All-optical measurement of Rydberg state lifetimes

TL;DR

This paper introduces an all-optical technique to measure Rydberg state lifetimes in ultracold rubidium atoms, revealing environmental effects and interaction-induced ionization, with potential applications in quantum information science.

Contribution

The paper presents a novel all-optical method for measuring Rydberg state lifetimes, enabling precise decay curve reconstruction without destructive techniques.

Findings

Lifetime increases at lower temperatures due to reduced black body radiation.

Ionization and lifetime reduction observed for interacting Rydberg states.
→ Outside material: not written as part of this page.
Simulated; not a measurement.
{"formula": "Ba2Mg17", "space_group": "R-3m", "property": "surface energy and work function", "of": {"face": "(1 1 -2 0)", "terminations": ["half a plane of Mg, with Mg at 0.67 Å beneath it as cut", "half a plane of Mg, with Ba2Mg5 at 1.55 Å beneath it as cut"]}, "method": {"name": "r²SCAN on a slab", "program": "dft", "known_error": "In our r²SCAN tests, work functions were 0.2 eV too low on average and up to 0.7 (37 faces of 16 crystals), and five elements' mean surface energies within 21% of measurement; compounds' are untested."}, "notes": ["The surface stress is rough: in our test on one face of a metal, it went from 0.8 to 1.9 N/m with the mesh and the thickness.", "The cut leaves half of one plane on each side, and a face that ends in a whole plane can have very different values.", "The cut breaks 25.2 Mg–Mg (3.04 to 3.45 Å) and 14.7 Ba–Mg (3.78 to 4.10 Å) bonds per nm², for the two new faces together.", "The slab's two sides differ, so its energy and stress are their means, and any pair of numbers is in the order of the terminations.", "The slab is bare and stoichiometric. A learned potential (PET-OMat) chose its cut and starting positions, from which r²SCAN relaxed it, with its middle held. A reconstruction may have been missed, and no other thickness was tried."], "values": {"mean_surface_energy_J_per_m2": 0.74, "work_function_eV": [3.63, 3.17], "mean_tensile_surface_stress_averaged_over_directions_N_per_m": 0.3, "outer_atoms_move_out_from_slab_middle_A": [{"Mg": -0.32}, {"Mg": -0.26}]}, "structure": {"cell": {"a": 10.623, "c": 15.527}, "sites": [["Ba", "6c", 0, 0, 0.3388], ["Mg", "6c", 0, 0, 0.0976], ["Mg", "9d", 0.5, 0, 0.5], ["Mg", "18f", 0.2916, 0, 0], ["Mg", "18h", 0.1661, 0.8339, 0.1798]], "relaxed_in": "r²SCAN", "starting_structure": "a calculated one from the Materials Project", "slab": {"atoms": 38, "thickness_A": 10.6, "surface_cell": {"a": 8.03, "b": 12.03, "gamma": 80.5}}}, "ground_state": {"method": "r²SCAN", "program": "dft", "energy_above_hull_meV_per_atom": 0, "magnetic_order": "none"}, "notes_on_the_results": {"notes": ["Another cut of this face gives 0.72 J/m², as the mean of its two sides."]}, "run_times": {"this_property": ["The learned potential PET-OMat, first guess at the structure, which DFT may not use (19 atoms): 12 s on 4 vCPUs (Intel Xeon).", "The learned potential PET-OMat, screening and relaxations of candidate slabs, 3 runs (at most 112 atoms): from 59 s (1 face) to 2.6 min (12 faces) on 16 vCPUs (AMD EPYC), summing to 4.9 min.", "r²SCAN relaxation in a fixed cell, 6 runs (cell with vacuum, 4 steps): from 29 s (38 atoms, 25 k-points) to 89 s (76 atoms, 15 k-points) on 16 vCPUs, summing to 5.4 min.", "r²SCAN single point, 10 runs: from 30 s (38 atoms, 42 k-points, cell with vacuum) to 2.5 min (76 atoms, 28 k-points, cell with vacuum) on 16 vCPUs, summing to 14 min.", "Together these used 6.4 vCPU-hours.", "These runs were for 6 cuts of its faces together."]}}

Method successfully applied to dilute ultracold rubidium clouds.

Abstract

We have developed an all-optical method for measuring the lifetimes of $n S$ and $n D$ Rydberg states and demonstrate its capabilities with measurements on a dilute cloud of ultracold ${}^{87}$Rb atoms in a cryogenic environment. The method is based on the time-resolved observation of resonant light absorption by ground state atoms and selective transfer of Rydberg atoms into the ground state at varying delay times in order to reconstruct Rydberg decay curves. Our measurements of the ${}^{87}$Rb $30S_{1/2}$ state indicate an increase of the lifetime at lowered environment temperatures, as expected due to decreased black body radiation. For the $38D_{5/2}$ state with an attractive dipole-dipole interaction, ionization and lifetime reduction due to collisional effects are observed.